Pound in holding pattern ahead of Fed, BOE

It has been a quiet week for the British pound, but that could change in a hurry, with the Fed announcing its rate decision later today, followed by the Bank of England on Thursday.

Markets eye Fed decision

It’s a virtual guarantee that the Federal Reserve will raise rates at today’s meeting by 25 basis points. This would bring the benchmark rate to 4.75%. The Fed has had some success bringing down inflation, which fell to 6.5% in December. Inflation has de-accelerated for six straight months, which certainly sounds like it has peaked. Still, the Fed won’t be using the “P” word anytime soon for fear of an excessive reaction from the markets.

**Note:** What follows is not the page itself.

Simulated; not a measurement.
{"formula": "In2BiSb", "space_group": "P-4m2", "property": "relaxed structure and formation energy", "method": {"name": "r²SCAN+rVV10", "program": "dft", "known_error": "On compounds with a large volume per atom in our tests, it missed measured formation enthalpies by 0.06 eV per atom and volumes by 1.7% on average. Its competing phases and elements may have used one too. Put on one zero, their energies agreed within 0.13 meV per atom in nine of ten, but about one magnetic run in fifty ended in another state."}, "notes": ["A learned potential took the relaxation's first steps, and DFT finished it. No distortion of lower symmetry was looked for, except any that an order of spins or orbitals brings, so the crystal may be unstable against one.", "The values with spin–orbit coupling rest on a further run, with no atom moved. All the others leave it out.", "The hull is built from a list of measured and predicted phases of these elements, in the same method. Most of those were relaxed by a learned potential and then loosely by DFT, which in a few left the potential's cell as it was.", "Without spin–orbit coupling, which lowers free atoms of Tl, Pb, Bi and Po, the cohesive energy is too high.", "The formation energy is relative to fcc In, rhombohedral Bi and rhombohedral Sb."], "caution": "Some of these results are doubtful; see the notes after them.", "values": {"formation_energy_eV_per_atom": -0.117, "energy_above_hull_meV_per_atom": 4, "cohesive_energy_eV_per_atom": 2.78, "band_gap_eV": 0.0, "states_at_fermi_level_per_eV_per_atom": 0.005, "unenhanced_sommerfeld_coefficient_mJ_per_K2_per_mol_of_atoms": 0.011, "density_g_per_cm3": 6.42, "volume_Å3_per_atom": 36.21, "magnetic_order": "none", "formation_energy_with_spin_orbit_eV_per_atom": -0.109, "band_gap_with_spin_orbit_eV": 0.0, "states_at_fermi_level_with_spin_orbit_per_eV_per_atom": 0.014, "dimensions_of_bonding": 3, "is_polar": false, "nearest_neighbours_Å": {"In–Sb": 2.84, "In–Bi": 2.89}, "neighbours": {"In": "2 Sb at 2.84 Å and 2 Bi at 2.89 Å", "Bi": "4 In at 2.89 Å [tetrahedron]", "Sb": "4 In at 2.84 Å [tetrahedron]"}, "lowest_mixture_of_other_formulas": [{"formula": "InBi", "space_group": "F-43m", "share_of_atoms": 0.5, "formation_energy_eV_per_atom": -0.04, "structure_is_from": "the Materials Project"}, {"formula": "InSb", "space_group": "F-43m", "share_of_atoms": 0.5, "formation_energy_eV_per_atom": -0.201, "structure_is_from": "the Materials Project"}], "energy_above_that_mixture_meV_per_atom": 4}, "structure": {"cell": {"a": 4.675, "c": 6.628}, "sites": [["In", "2g", 0, 0.5, 0.2566], ["Bi", "1a", 0, 0, 0], ["Sb", "1c", 0.5, 0.5, 0.5]], "relaxed_in": "r²SCAN+rVV10", "before_relaxation": {"source": "a calculated one from the Alexandria database", "space_group": "P-4m2", "cell": {"a": 4.764, "c": 6.734}, "sites": [["In", "2g", 0, 0.5, 0.257], ["Bi", "1a", 0, 0, 0], ["Sb", "1c", 0.5, 0.5, 0.5]]}}, "notes_on_the_results": {"notes": ["The states at the Fermi level are averaged over about 0.1 eV. The mesh of k-points doesn't resolve so few, so they and the Sommerfeld coefficient are only rough.", "The InBi in the mixture lies 13 meV per atom below a measured form, which is in space group P4/nmm (COD 9008957).", "Another structure of this formula, one from Alexandria in space group I-42d, lies 2 meV per atom below the crystal, which counts as a tie, and has nearly the same volume.", "No moments survive from a start with parallel spins.", "Any gap is under 0.05 eV, as the valence and conduction bands touch or nearly do. They are at most 0.01 eV apart.", "With spin–orbit coupling it has no gap, as the valence and conduction bands overlap by at least 0.18 eV. Without it there is none, as they touch.", "Its bands, in r²SCAN+rVV10, touch or overlap only slightly, and that functional can close a real gap."]}, "run_times": {"relaxation_and_ground_state": ["The learned potential PET-MAD, first guess at the structure, which DFT may not use (4 atoms): 11 s on 4 vCPUs (AMD EPYC).", "r²SCAN+rVV10 single point, 3 runs (4 atoms): from 10 s (216 k-points, spin-polarised, light settings) to 14 s (64 k-points, spin-polarised) on 4 vCPUs (AMD EPYC), summing to 37 s.", "r²SCAN+rVV10 relaxation (4 atoms, 256 k-points, 5 steps): 17 s on 4 vCPUs (AMD EPYC).", "r²SCAN+rVV10 relaxation (4 atoms, 1,372 k-points, 3 steps): 15 s on 16 vCPUs (AMD EPYC).", "r²SCAN+rVV10 single point with band energies, 2 runs (4 atoms, 294 k-points): 13 s (bands at 3 k-points) and 18 s (bands at 157 k-points) on 4 vCPUs (AMD EPYC).", "r²SCAN+rVV10 single point with band energies (4 atoms, 294 k-points, bands at 481 k-points): 12 s on 16 vCPUs (AMD EPYC).", "r²SCAN+rVV10 single point with density of states (4 atoms, 864 k-points): 31 s on 4 vCPUs (AMD EPYC).", "r²SCAN+rVV10+SOC single point with density of states (4 atoms, 864 k-points): 21 s on 16 vCPUs (AMD EPYC).", "r²SCAN+rVV10+SOC single point with band energies (4 atoms, 864 k-points, bands at 11 k-points): 14 s on 16 vCPUs (AMD EPYC).", "Together these used 25 vCPU-minutes."]}}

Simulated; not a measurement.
{"formula": "Ru3PtAl4", "space_group": "R-3m", "property": "optical response and colour of a metal", "method": {"name": "r²SCAN", "program": "dft", "known_error": "In our tests on 21 metals, its reflectance near 633 nm missed the measured one by 4 percentage points in the median, but by 19 to 28 in copper, TiN and AuAl₂, and in an earlier test by 38 in VN."}, "notes": ["The spectrum is that of independent particles, without local fields or spin–orbit coupling. The free electrons' damping isn't calculated, but taken as 0.1 eV. The transitions between bands are smeared by 0.1 eV, and their lifetimes, which would smooth peaks and dips, are left out.", "A reflectance is a flat surface's at normal incidence, and the colour is that of its mirror reflection in daylight. They and ε are means over polarisations. The film is free-standing and has that mean ε, and the sunlight is AM1.5G. The sphere is far smaller than the wavelength, and a value for a range is a mean over photon energy. The dip is the lowest clear local minimum from 390 to 750 nm, and its place is only rough.", "The lowest plasmon is taken as the first energy at which ε₁ rises through zero with an ε₂ under 2, or under 5 if that zero is sharp. The strongest peak of energy loss can lie far higher. Over 8 eV ε₁ often grazes zero, so the plasmon can be many eV wide, and another zero could have counted. Its energy hasn't been tested against measurement."], "caution": "The crystal's structure or ground state is in some doubt; see the notes after the results.", "values": {"unscreened_plasma_energy_of_free_electrons_eV": 5.82, "least_unscreened_plasma_energy_over_polarisations_eV": 5.29, "polarisation_of_plasmon_and_onset": "across c", "lowest_plasmon_eV": 19.63, "interband_onset_eV": null, "reflectance_percent": {"450 nm": 43, "550 nm": 39, "633 nm": 34, "650 nm": 33}, "permittivity_at_633_nm": {"ε1": 4.8, "ε2": 8.7}, "dip_in_reflectance": {"wavelength_nm": 690, "reflectance_percent": 31}, "interband_ε2": {"0.5 eV": 48, "0.75 eV": 24, "1 eV": 10, "1.25 eV": 5.4, "1.5 eV": 4.7, "2 eV": 8.7, "3 eV": 11, "5 eV": 6.9}, "colour_CIELAB": {"L*": 68, "a*": -4, "b*": -5, "C*": 6}, "sunlight_absorbed_by_an_opaque_piece_percent": 44, "daylight_through_a_10_nm_film_percent": 37, "width_of_hyperbolic_range_eV": 0.0, "absorption_of_a_small_sphere_in_water_um2_per_um3": {"400 to 700 nm": 16, "700 to 1350 nm": 12}, "mean_interband_ε2_from_800_to_2500_nm": 16}, "structure": {"cell": {"a": 4.227, "c": 20.742}, "sites": [["Ru", "3a", 0, 0, 0], ["Ru", "6c", 0, 0, 0.2474], ["Pt", "3b", 0, 0, 0.5], ["Al", "6c", 0, 0, 0.1218], ["Al", "6c", 0, 0, 0.3719]], "relaxed_in": "r²SCAN", "starting_structure": "a guess, made by putting other elements into another crystal's structure, and relaxing or resizing it with learned potentials"}, "ground_state": {"method": "r²SCAN", "program": "dft", "energy_above_hull_meV_per_atom": 0, "magnetic_order": "none"}, "notes_on_the_results": {"notes": ["The free electrons' plasma energy is 5.82 eV (6.1 across c and 5.3 along c). The plasmon is given for light polarised across c, where the crystal conducts best. That polarisation's ε₁ first rises through zero at 1.71 eV, but with an ε₂ of 6.0 that is too damped to count as a plasmon. The lowest zero that is sharp, or has little loss, is the plasmon at 19.63 eV.", "Up to 8 eV, the mean ε₂ of the transitions between bands has a local peak of 13 at 2.6 eV. For light polarised across c, the ε₂ of the transitions between bands is already over 1 at 0.3 eV, the lowest energy that is looked at, so no onset is given. A clear window, in which it stays under 1 just above the plasmon, is looked for only where the plasmon lies under 5 eV.", "At 633 nm, depending on the polarisation, it reflects 32% across c and 36% along c, a contrast of 4 points.", "Between 0.5 and 5 eV, a small sphere of it in water absorbs with its most prominent peak at 1.57 eV, where its cross-section for each volume is 29 μm² per μm³ and ε is −3.6 + 5.6i for the polarisation that absorbs most. By 5 eV that cross-section has risen further, to 52. The sphere's plasmon needs ε₁ near −3.5 and a small ε₂.", "From 1.65 eV to 1.70 eV, ε₁ is negative for one polarisation and positive for another. But to count as hyperbolic it has to be larger in size than ε₂ in both, and no such range is 0.05 eV wide. Within that stretch it comes nearest at 1.67 eV, where ε is −0.91 + 5.8i across c and 0.84 + 6.5i along c.", "The remaining notes are on the crystal's structure and ground state.", "Learned potentials relaxed some other structures of this formula and put them higher, and DFT didn't calculate them, so one may still be lower."]}, "run_times": {"this_property": ["r²SCAN single point with independent-particle optics (8 atoms, 500 k-points, 94 bands, k·p interpolation between the k-points): 61 s on 4 vCPUs (AMD EPYC)."]}}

The markets are counting on a dovish pivot from the Fed, given the increasing signs that the US economy is slowing down. Will the Fed stick to its hawkish stance at the meeting, or will it present a more dovish stance? If the Fed signals that there are no plans to pivot, the US dollar should gain ground. Conversely, any hints about an easing in policy, such as a cut in rates later this year, would raise risk appetite and weigh on the dollar.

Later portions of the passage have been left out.